The famous tun of Heidelberg is a pitiful curiosity, which does not even interest by its antiquity; for the old tun is gone to pieces, and the elector, Charles Theodore, by building a new one, has not gained immortality. Yet I would advise every traveller to go into the cellar, for he will find something which he does not expect, and which will please him just as it pleased me: it is Clemens. -I mean the wooden statue of an old fool of the electoral court, with a real fool's physiognomy. In this individual we recognise the genus at the first look. It is not so much wit (which is never pardoned any truth) as jollity (of which nothing is taken amiss) that lives and speaks in, and out of, this face. In the mouth of this lusty, well-fed personage, every thing is turned into joke; into home-felt joke; but never into bitter sarcasm. Indeed I should like to have such a fool about me, and I must find fault with all the crowned heads for having allowed such an useful custom to become obsolete.
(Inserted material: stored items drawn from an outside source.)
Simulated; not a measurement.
{"formula": "NdCoGa", "space_group": "Pnma", "property": "relaxed structure and formation energy", "method": {"name": "r²SCAN", "program": "our DFT code", "known_error": "On magnetic metals in our tests, it missed measured formation enthalpies by 0.08 eV per atom and volumes by 2% on average. Its competing phases and elements may have used one too. Put on one zero, their energies agreed within 0.13 meV per atom in nine of ten, but about one magnetic run in fifty ended in another state."}, "notes": ["The hull is built from a list of measured and predicted phases of these elements, in the same method. Most of those were relaxed by a learned potential and then loosely by DFT, which in a few left the potential's cell as it was.", "The states at the Fermi level are averaged over about 0.1 eV.", "The formation energy is relative to double hcp Nd, ferromagnetic fcc Co (lower in r²SCAN than its usual form) and α-Ga.", "Nd is calculated as trivalent, with its 4f electrons held in the core, so their moment and levels are left out. Its PAW file is pslibrary's, regenerated with an added f projector that was set by agreement with VASP.", "Holding 4f in the core leaves false steps in formation energy from one lanthanide to the next. The energy above the hull mostly cancels these steps. r²SCAN puts the magnetic metals Cr, Fe and Co too low in energy beside many of their compounds, so one that has been made can seem unstable, most of all where that element is among its competing phases. In our tests, the formation energies of CoSb, Co₂P, Zr₂Co, HfCo₂, FeGe, FeSi and Cr₃Si lay about 0.1 to 0.2 eV per atom above measured ones, but those of Pt's alloys with Cr or Fe (CrPt₃, FePt, FePt₃ and Fe₃Pt) lay about as far below. A frozen 4f shell overstates the lanthanides' contraction.", "A non-collinear magnetic order, of which none was calculated, may be lower.", "r²SCAN can give a metal moments that are too large, or that the real one lacks, and can choose the wrong order."], "caution": "Some of these results are doubtful; see the notes after them.", "values": {"formation_energy_eV_per_atom": -0.392, "energy_above_hull_meV_per_atom": 75, "band_gap_eV": 0.0, "states_at_fermi_level_per_eV_per_atom": 0.53, "unenhanced_sommerfeld_coefficient_mJ_per_K2_per_mol_of_atoms": 1.25, "density_g_per_cm3": 7.77, "volume_Å3_per_atom": 19.45, "magnetic_order_without_4f_moments": "antiferromagnetic", "kind_of_order_is_decided_in_this_method": true, "net_moment_without_4f_moments_μB_per_formula_unit": 0.0, "dimensions_of_bonding": 3, "is_polar": false, "nearest_neighbours_Å": {"Co–Ga": 2.49, "Nd–Co": 2.92}, "neighbours": {"Nd": "4 Co (1 at 2.92, 2 at 2.94 and 1 at 2.99 Å), 6 Ga (3 at 3.13, 2 at 3.14 and 1 at 3.33 Å) and 4 Nd (2 at 3.44 and 2 at 3.87 Å) [2 more Co at 3.83 Å]", "Co": "4 Ga (1 at 2.49, 1 at 2.51 and 2 at 2.62 Å) and 4 Nd (1 at 2.92, 2 at 2.94 and 1 at 2.99 Å)", "Ga": "4 Co (1 at 2.49, 1 at 2.51 and 2 at 2.62 Å) and 6 Nd (3 at 3.13, 2 at 3.14 and 1 at 3.33 Å)"}, "shortest_distances_of_other_pairs_Å": {"Co–Co": 3.25, "Ga–Ga": 3.95}, "lowest_mixture_of_other_formulas": [{"formula": "NdGa", "space_group": "Cmcm", "share_of_atoms": 0.667, "formation_energy_eV_per_atom": -0.7, "structure_is_from": "the Materials Project"}, {"formula": "Co", "share_of_atoms": 0.333}], "energy_above_that_mixture_meV_per_atom": 75}, "structure": {"cell": {"a": 7.536, "b": 4.557, "c": 6.794}, "sites": [["Nd", "4c", 0.0352, 0.25, 0.1857], ["Co", "4c", 0.3587, 0.25, 0.9321], ["Ga", "4c", 0.187, 0.25, 0.615]], "relaxed_in": "r²SCAN", "before_relaxation": {"source": "a calculated one from the Materials Project", "space_group": "Pnma", "cell": {"a": 7.058, "b": 4.324, "c": 7.471}, "sites": [["Nd", "4c", 0.0208, 0.25, 0.1894], ["Co", "4c", 0.3032, 0.25, 0.8967], ["Ga", "4c", 0.1661, 0.25, 0.5776]]}}, "repeats": [{"of": "relaxation and ground state", "report": ["VASP relaxed NdCoGa again in r²SCAN, from our DFT code's structure but with its own starting spins, with VASP's own PAW files and energies of the elements. Our DFT code's values are in brackets.", "It has space group Pnma, with a = 7.564 Å (7.536 Å), b = 4.575 Å (4.557 Å), c = 6.746 Å (6.794 Å), and no atom shifted by more than 0.019 Å within the cell.", "Formation energy: −0.396 eV per atom (−0.392).", "Volume: 19.45 Å³ per atom (19.45).", "Gap: 0.00 eV (0.00).", "Net moment: 0.00 μB per formula unit (0.00).", "Largest site moment: 1.58 μB (1.54).", "Magnetism: antiferromagnetic, with no net moment. Spins are opposed in half of the Co–Co pairs at 3.25 Å and in half at 4.40 Å. The spins form (011) layers 1.4 to 2.4 Å apart, two up and two down. The moments within atomic spheres, whose radii are about 0.4 of each atom's shortest bond and so grow with it, are Nd ±0.06, Co ±1.58 μB. Nd's 4f moment is left out, since its 4f electrons are held in the core.", "This is the lowest state found from 14 collinear starts. On the structure relaxed from parallel spins, rougher runs with fewer k-points give the states these energies in meV per Co, by the share of Co–Co pairs that are opposed: this order (half at 3.29 Å, half at 4.40 Å, all at 4.49 Å and none at 5.78 Å), −46; half at 3.29 Å, half at 4.40 Å, all at 4.49 Å and all at 5.78 Å, −43; half at 3.29 Å, half at 4.40 Å, half at 4.49 Å and half at 5.78 Å, −38; none at 3.29 Å, all at 4.40 Å, all at 4.49 Å and all at 5.78 Å, −38; all at 3.29 Å, none at 4.40 Å, all at 4.49 Å and all at 5.78 Å, −15.8; parallel, 0. With each relaxed and with the full k-points, this state lies 55 meV per Co below parallel spins. The list leaves out further states, from −30 up.", "By our own fit to the orders' energies, the couplings compete. So a non-collinear order, which this search leaves out, may be lower.", "This order strains the crystal by up to 0.3% and shifts atoms by up to 0.03 Å, which is averaged out in the structure above.", "VASP holds the 4f electrons of Nd in the core too. The f projector that our DFT code uses there was set by agreement with VASP, so this repeat isn't wholly independent."], "run_times": {"this_calculation": ["The learned potential PET-OMat, finite-difference Hessian to precondition DFT's relaxation, 3 runs: from 12 s (12 atoms) to 16 s (24 atoms) on 4 vCPUs, summing to 43 s."]}}], "notes_on_the_results": {"notes": ["DFT reaches this structure both by itself and after a learned potential has taken the relaxation's first steps. No distortion of lower symmetry was looked for, except any that an order of spins or orbitals brings, so the crystal may be unstable against one.", "The crystal's relaxation moved far from the starting structure.", "Another structure of this formula, one built by analogy with a form of CeCoGa, in space group C2/m, lies 14 meV per atom above the crystal.", "In its magnetic order, a distortion shifts atoms by up to 0.01 Å, which is averaged out in the structure that is given."]}, "run_times": {"relaxation_and_ground_state": ["The learned potential PET-OMat, first guess at the structure, which DFT may not use (12 atoms): 12 s on 4 vCPUs (Intel Xeon).", "Our DFT code, r²SCAN single point, 3 runs (12 atoms): from 17 s (180 k-points, light settings) to 26 s (54 k-points, spin-polarised) on 4 vCPUs (AMD EPYC), summing to 66 s.", "Our DFT code, r²SCAN single point, 22 runs (spin-polarised): from 13 s (12 atoms, 192 k-points, light settings) to 57 s (24 atoms, 200 k-points) on 16 vCPUs (AMD EPYC), summing to 9.6 min.", "Our DFT code, r²SCAN relaxation, 4 runs (spin-polarised): from 11 s (12 atoms, 60 k-points, 2 steps) to 1.9 min (24 atoms, 96 k-points, 5 steps) on 16 vCPUs, summing to 3.2 min.", "Our DFT code, r²SCAN single point with band energies (24 atoms, 200 k-points, bands at 160 k-points, spin-polarised): 2.4 min on 16 vCPUs (AMD EPYC).", "Together these used 4.1 vCPU-hours."]}}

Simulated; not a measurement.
{"formula": "USb2O6", "space_group": "C2/m", "property": "surface energy and band edges", "of": {"face": "(1 1 -1)", "termination": "2 O, with O at 0.13 Å beneath it as cut"}, "method": {"name": "r²SCAN+rVV10 on a slab, with HSE06 for the band edges that are marked so", "program": "dft", "known_error": "In our tests on ten faces, ionisation energies were on average 0.4 eV off in HSE06 and 0.8 in r²SCAN, and up to 1.1 and 1.7 too low (MgO), and seven faces' affinities 0.3 and 0.4 eV off on average, and up to 0.9 and 1.2; the surface energy is untested."}, "notes": ["Layers, chains or molecules can stay where the learned potential left them, with forces under the limit, so the outer atoms' moves are unsure.", "The cut breaks 4.7 Sb–O (2.16 Å) and 4.7 U–O (2.35 Å) bonds per nm², for the two new faces together.", "The slab is bare and stoichiometric. A learned potential (PET-OMat) chose its cut and starting positions, from which r²SCAN+rVV10 relaxed it, with its middle held. A reconstruction may have been missed.", "The remaining notes are on the crystal's structure and ground state.", "Where empty 5f levels set the gap, that in r²SCAN+rVV10 can be far narrower than a hybrid functional's, and we haven't tested it against measurement.", "With spin–orbit coupling a gap in r²SCAN+rVV10 is usually too narrow, so it needn't be nearer the real one than the gap without."], "caution": "Some of these results are doubtful; see the notes after them.", "values": {"surface_energy_J_per_m2": 0.73, "ionisation_energy_eV": 6.28, "electron_affinity_eV": 4.86, "ionisation_energy_hse06_eV": 6.59, "electron_affinity_hse06_eV": 3.99, "gap_at_face_eV": 1.42, "tensile_surface_stress_averaged_over_directions_N_per_m": 0.7, "outer_atoms_move_out_from_slab_middle_A": {"O": -0.03}}, "structure": {"cell": {"a": 13.542, "b": 3.975, "c": 5.054, "beta": 103.96}, "sites": [["U", "2a", 0, 0, 0], ["Sb", "4i", 0.3085, 0, 0.2646], ["O", "4i", 0.0837, 0, 0.3402], ["O", "4i", 0.1962, 0, 0.9039], ["O", "4i", 0.4321, 0, 0.1277]], "relaxed_in": "r²SCAN+rVV10", "starting_structure": "a measured one from the Crystallography Open Database", "slab": {"atoms": 54, "thickness_A": 18.7, "surface_cell": {"a": 6.43, "b": 7.06, "gamma": 110.9}}}, "ground_state": {"method": "r²SCAN+rVV10", "program": "dft", "energy_above_hull_meV_per_atom": 7, "magnetic_order": "none"}, "notes_on_the_results": {"notes": ["Those differ slightly, which adds to the error of any difference between the runs, and can by itself fail a check.", "The band edges in HSE06 rest on its gap for the crystal, of 2.60 eV. Spin–orbit coupling, which is left out, may narrow this gap, as it does those of UO₃'s forms by 0.4 to 1.0 eV (Wei et al., 2025). Without it, HSE06's gaps for four of those are 0.3 to 1.3 eV wider than the measured ones.", "The values leave out spin–orbit coupling, which takes the crystal's gap from 1.42 to 1.24 eV, and can move both band edges."]}, "run_times": {"this_property": ["The learned potential PET-OMat, first guess at the structure, which DFT may not use (9 atoms): 11 s on 4 vCPUs (Intel Xeon).", "The learned potential PET-OMat, screening and relaxations of candidate slabs, 3 runs (at most 128 atoms): from 70 s (1 face) to 4.2 min (15 faces) on 16 vCPUs (AMD EPYC), summing to 7.2 min.", "r²SCAN+rVV10 relaxation in a fixed cell (27 atoms, 15 k-points, cell with vacuum, 6 steps): 2.1 min on 16 vCPUs (AMD EPYC).", "r²SCAN+rVV10 single point (27 atoms, 18 k-points, cell with vacuum): 29 s on 16 vCPUs (AMD EPYC).", "r²SCAN+rVV10 single point (9 atoms, 90 k-points): 23 s on 4 vCPUs (Intel Xeon Platinum 8488C).", "r²SCAN+rVV10 relaxation in a fixed cell, 5 runs (cell with vacuum): from 23 s (36 atoms, 9 k-points, 7 steps) to 84 s (72 atoms, 10 k-points, 7 steps) on 16 vCPUs (Intel Xeon), summing to 4.2 min.", "r²SCAN+rVV10 single point, 6 runs (cell with vacuum): from 19 s (54 atoms, 12 k-points) to 60 s (72 atoms, 12 k-points) on 16 vCPUs, summing to 2.9 min.", "r²SCAN+rVV10 single point, 4 runs: from 6 s (9 atoms, 96 k-points) to 59 s (36 atoms, 4 k-points, cell with vacuum) on 4 vCPUs, summing to 2.2 min.", "r²SCAN+rVV10 single point with band energies, 3 runs (cell with vacuum): from 41 s (54 atoms, 12 k-points, bands at 20 k-points) to 90 s (72 atoms, 12 k-points, bands at 21 k-points) on 16 vCPUs (Intel Xeon), summing to 3.3 min.", "r²SCAN+rVV10 single point with band energies, 2 runs (9 atoms, bands at 1 k-point): 8 s (64 k-points) and 10 s (120 k-points) on 4 vCPUs (Intel Xeon).", "HSE06 single point with band energies (9 atoms, 120 k-points, bands at 2 k-points): 87 s on 16 vCPUs (AMD EPYC).", "HSE06 single point, 3 runs (cell with vacuum): from 5.8 min (27 atoms, 8 k-points) to 17 min (45 atoms, 4 k-points) on 16 vCPUs (Intel Xeon), summing to 30 min.", "Together these used 14 vCPU-hours.", "These runs were for 3 cuts of its faces together."]}}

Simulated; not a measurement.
{"formula": "SnAsI5", "space_group": "P-1", "property": "relaxed structure and formation energy", "method": {"name": "r²SCAN+rVV10", "program": "our DFT code", "known_error": "On crystals of molecules or chains in our tests, it missed measured formation enthalpies by 0.07 eV per atom and volumes by 3% on average. Its competing phases and elements may have used any of our builds. Put on one zero, their energies agreed within 0.13 meV per atom in nine of ten, but about one magnetic run in fifty ended in another state."}, "notes": ["The values with spin–orbit coupling rest on a further run, with no atom moved. All the others leave it out. In our tests on six compounds, our DFT code and VASP differed by 0.01 eV per atom on average in the coupling's effect on the formation energy.", "The hull is built from a list of measured and predicted phases of these elements, in the same method. Most of those were relaxed by a learned potential and then loosely by DFT, which in a few left the potential's cell as it was.", "A label such as I1 counts that element's sites, in the structure's order.", "Our list of phases has no other structure of this formula, so none was compared.", "The gap of a halide in r²SCAN+rVV10 is typically 25 to 35% too narrow, by our tests."], "caution": "Some of these results are doubtful; see the notes after them.", "values": {"formation_energy_eV_per_atom": -0.327, "energy_above_hull_meV_per_atom": 10, "cohesive_energy_eV_per_atom": 2.3, "band_gap_eV": 1.13, "gap_is_direct": false, "least_direct_gap_eV": 1.29, "density_g_per_cm3": 5.05, "volume_Å3_per_atom": 38.92, "magnetic_order": "none", "formation_energy_with_spin_orbit_eV_per_atom": -0.316, "band_gap_with_spin_orbit_eV": 1.06, "least_direct_gap_with_spin_orbit_eV": 1.18, "dimensions_of_bonding": 1, "is_polar": false, "nearest_neighbours_Å": {"As–I": 2.59, "Sn–I": 2.95}, "neighbours": {"Sn": "5 I at 2.95 to 3.32 Å [1 more I at 3.85 Å]", "As": "3 I (1 at 2.59, 1 at 2.64 and 1 at 2.68 Å) [AsI₃ trigonal pyramid]", "I1, I2 and I5": "1 As at 2.59 to 2.68 Å", "I3": "2 Sn at 3.05 and 3.07 Å (91° apart)", "I4": "3 Sn (1 at 2.95, 1 at 3.27 and 1 at 3.32 Å)"}, "lowest_mixture_of_other_formulas": [{"formula": "AsI3", "space_group": "R-3", "share_of_atoms": 0.571, "formation_energy_eV_per_atom": -0.198, "structure_is_from": "the Materials Project"}, {"formula": "SnI2", "space_group": "P3m1", "share_of_atoms": 0.429, "formation_energy_eV_per_atom": -0.523, "structure_is_by_analogy": true}], "energy_above_that_mixture_meV_per_atom": 10}, "structure": {"cell": {"a": 4.351, "b": 7.365, "c": 17.929, "alpha": 87.19, "beta": 90.5, "gamma": 71.78}, "sites": [["Sn", "2i", 0.2889, 0.4206, 0.1144], ["As", "2i", 0.1525, 0.4921, 0.618], ["I", "2i", 0.3194, 0.3004, 0.7448], ["I", "2i", 0.1044, 0.7482, 0.4475], ["I", "2i", 0.0502, 0.8756, 0.8465], ["I", "2i", 0.3665, 0.2751, 0.9629], ["I", "2i", 0.3801, 0.243, 0.3448]], "relaxed_in": "r²SCAN+rVV10", "before_relaxation": {"source": "a calculated one from the Alexandria database", "space_group": "P-1", "cell": {"a": 4.51, "b": 8.529, "c": 17.908, "alpha": 88.85, "beta": 85.1, "gamma": 87.19}, "sites": [["Sn", "2i", 0.2225, 0.4178, 0.1058], ["As", "2i", 0.1032, 0.3829, 0.614], ["I", "2i", 0.1368, 0.1413, 0.7032], ["I", "2i", 0.2225, 0.7261, 0.4891], ["I", "2i", 0.269, 0.8195, 0.854], ["I", "2i", 0.2852, 0.3113, 0.9469], ["I", "2i", 0.3141, 0.4381, 0.3082]]}}, "notes_on_the_results": {"notes": ["DFT reaches this structure both by itself and after a learned potential has taken the relaxation's first steps. No distortion of lower symmetry was looked for, except any that an order of spins or orbitals brings, so the crystal may be unstable against one.", "The crystal's relaxation moved far from the starting structure.", "Through its 5 I, Sn shares edges with 4 Sn. Through its 3 I, As shares no corner.", "The strongest bonds, judged by their lengths, form chains and separate AsI₃ groups, and the shortest contact between those is As–I at 3.31 Å. That joins two of one kind of part, and not parts of different kinds.", "The formation energy is relative to grey Sn, grey As and solid I₂.", "No moments survive from a start with parallel spins.", "The band gap is indirect, from a point near k = (0.16, 0.07, 0.11) to the zone-boundary point k = (0, 0.5, 0). The least direct gap lies at the zone-boundary point k = (0, 0.5, 0). Here k is in the reciprocal axes of the conventional cell."]}, "run_times": {"relaxation_and_ground_state": ["The learned potential PET-MAD, first guess at the structure, which DFT may not use (14 atoms): 17 s on 4 vCPUs (AMD EPYC).", "Our DFT code, r²SCAN+rVV10 single point, 2 runs (14 atoms, 18 k-points, spin-polarised): 6 to 15 s each on 16 vCPUs.", "Our DFT code, r²SCAN+rVV10 single point (14 atoms, 15 k-points): 14 s on 4 vCPUs (Intel Xeon).", "Our DFT code, r²SCAN+rVV10 relaxation, 5 runs (14 atoms): from 11 s (12 k-points, 12 steps) to 30 s (80 k-points, 2 steps) on 16 vCPUs, summing to 94 s.", "Our DFT code, r²SCAN+rVV10 single point with band energies, 3 runs (14 atoms, 18 k-points): from 15 s (bands at 80 k-points) to 72 s (bands at 39 k-points) on 16 vCPUs (Intel Xeon), summing to 2.1 min.", "Our DFT code, r²SCAN+rVV10+SOC single point with band energies (14 atoms, 15 k-points, bands at 14 k-points): 12 s on 16 vCPUs (AMD EPYC).", "Together these used 69 vCPU-minutes."]}}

The statue of honest Clemens is going fast to decay, and surely that is a pity. His physiognomy alone gave me a lucid moment of delight, and I had much rather recall him to life than the celebrated Lady Moratta, whose monument you find at St. Peter's church in Heidelberg. She died in the twenty-ninth year of her age, and notwithstanding her youth, understood several learned languages. Her husband, too, one Grundler, is mentioned in the inscription by her side. You

know I am no admirer of those ladies who are so learned, that they make of a husband a mere domestic animal.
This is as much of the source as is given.